__Task goal__.
Decide whether each statement agrees with the thread on the loss of multiclass classification. For each one, answer yes or no and quote the deciding words exactly.
1. An NN for multiple classes has a single output unit shared by all classes.
2. The total cost is found by adding up the cost of every output unit.
3. The joint probability is given on the assumption that samples depend on each other.

__Text shown__.
== Segment start ==

Loss of Multiclass Classification

Hello! I hope you are doing well.

I am wondering how we generalize the loss (loss = -logaN for y = N).

From logistic regression:
loss = -loga1 for y = 1
loss = -loga2 for y = 0
We got this form by putting values of y in a complete equation of logistic loss (left side of the attached figure).
Using this, if we put y = 3, loss will be
loss = -3loga1 - (1-3)loga2
loss = -3loga1 +2loga2
I put a2 = 1 - a1 and tried solving it using log properties but did not get the generalizable form (loss = -loga3 for y=3). Kindly someone explains this.

Furthermore, as we know that loss = -loga2 for y = 0 but this is same for y = 2. Kindly clarify this too. I will be thankful to you.

Regards,
Saif Ur Rehman.

For multiple classes with an NN, there will be multiple output units (one per class). The total cost is the sum of the cost for each output unit. The ‘y’ values are converted into a one-hot representation, so we can use true/false prediction for each output unit.

This is discussed further in the 5th video in the Multiclass Classification section.

Hello Saif @saifkhanengr,

We do not derive the log loss from any equation on this slide. There are many ways to discuss the origination of the log loss l = -\log{a_n} where y = n, and one of which is by considering maximizing the likelihood of model parameters given the observed data.

Consider y^{(i)} = c_i for sample i and the corresponding model prediction for class c_i is a^{(i)}_{c_i}, then we can say that, given the model which is trained by the observed data, the likelihood function for the model to predict all the observations (training data) is

a^{(1)}_{c_1} \times a^{(2)}_{c_2} \times ... \times a^{(m)}_{c_m} which is basically the joint probability assuming that samples are independent of each other.

A good model will maximize this likelihood, or equivalently will maximize the log version of this likelihood, and therefore we can convert multiplications into additions and yield

\log{a^{(1)}_{c_1}} + \log{a^{(2)}_{c_2}} + ... + \log{a^{(m)}_{c_m}}

which is how we get the “general form” of the log loss for each sample to be \log{a^{(n)}_{c_n}} .

== Segment end ==

__Provided records__.
== Segment start ==

DFT results

formula, space group, theory, mean atomic volume [Å^3/atom], lab value
ScNi2Si, P63/mmc, r2SCAN, 14, -
FrTbTe2, R-3m, r2SCAN+rVV10, 40, -
Mg-Nb-Ga compound Mg6NbGa12, R-3, r2SCAN, 18, -
Mo-Rh-Pt compound MoRhPt3, Cm, r2SCAN, 15, -
tantalum telluride (TaTe3), P21/m, r2SCAN+rVV10, 28, -
LuRh4B4, P42/nmc, r2SCAN, 11, LuRh4B4 (Ccce): volume = 11.36 Å³/atom (diffraction)
ScHf3Pt4, Pm, r2SCAN, 19, -
Pd-Au-Al compound Pd2AuAl2, P4/mbm, r2SCAN, 15, -
barium palladium antimonide (Ba3PdSb2), Pnma, r2SCAN+rVV10, 36, -
Ba-Pd-In compound BaPd2In, R-3m, r2SCAN, 26, -
calcium rhodium silicide (Ca2Rh3Si5), C2/c, r2SCAN, 16, -
KNpO2(CO3), P63/mmc, r2SCAN, 14, -
C10H12INO6S, P1, r2SCAN+rVV10, 10, -
Cu-Al compound Cu6Al, R-3, r2SCAN, 12, -
Sr-Zn-Al compound Sr2ZnAl2, C2/m, r2SCAN, 28, -
cesium potassium ruthenium chloride (Cs2KRuCl6), Fm-3m, r2SCAN+rVV10, 30, -
Y-In compound YIn2, I41/amd, r2SCAN, 25, -
Zr4CoAl, P4/mcc, r2SCAN, 20, -
Ca6Pd2Al, Immm, r2SCAN, 29, -
V-W-Mo compound V2W3Mo4, P-3m1, r2SCAN, 15, -
K2CeI6, R-3, r2SCAN+rVV10, 44, -
RbCON4H, P-1, r2SCAN, 14, "volume = 14.21 Å³/atom (298 K, diffraction)"
WO(PO4), C2/c, r2SCAN+U, 12, WO(PO4) (Pna21): volume = 13.67 Å³/atom (diffraction)
hafnium arsenide (Hf3As2), Pnma, r2SCAN, 19, -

== Segment end ==

__Task response__.
1. No: "there will be multiple output units (one per class)"
2. Yes: "The total cost is the sum of the cost for each output unit."
3. No: "assuming that samples are independent of each other"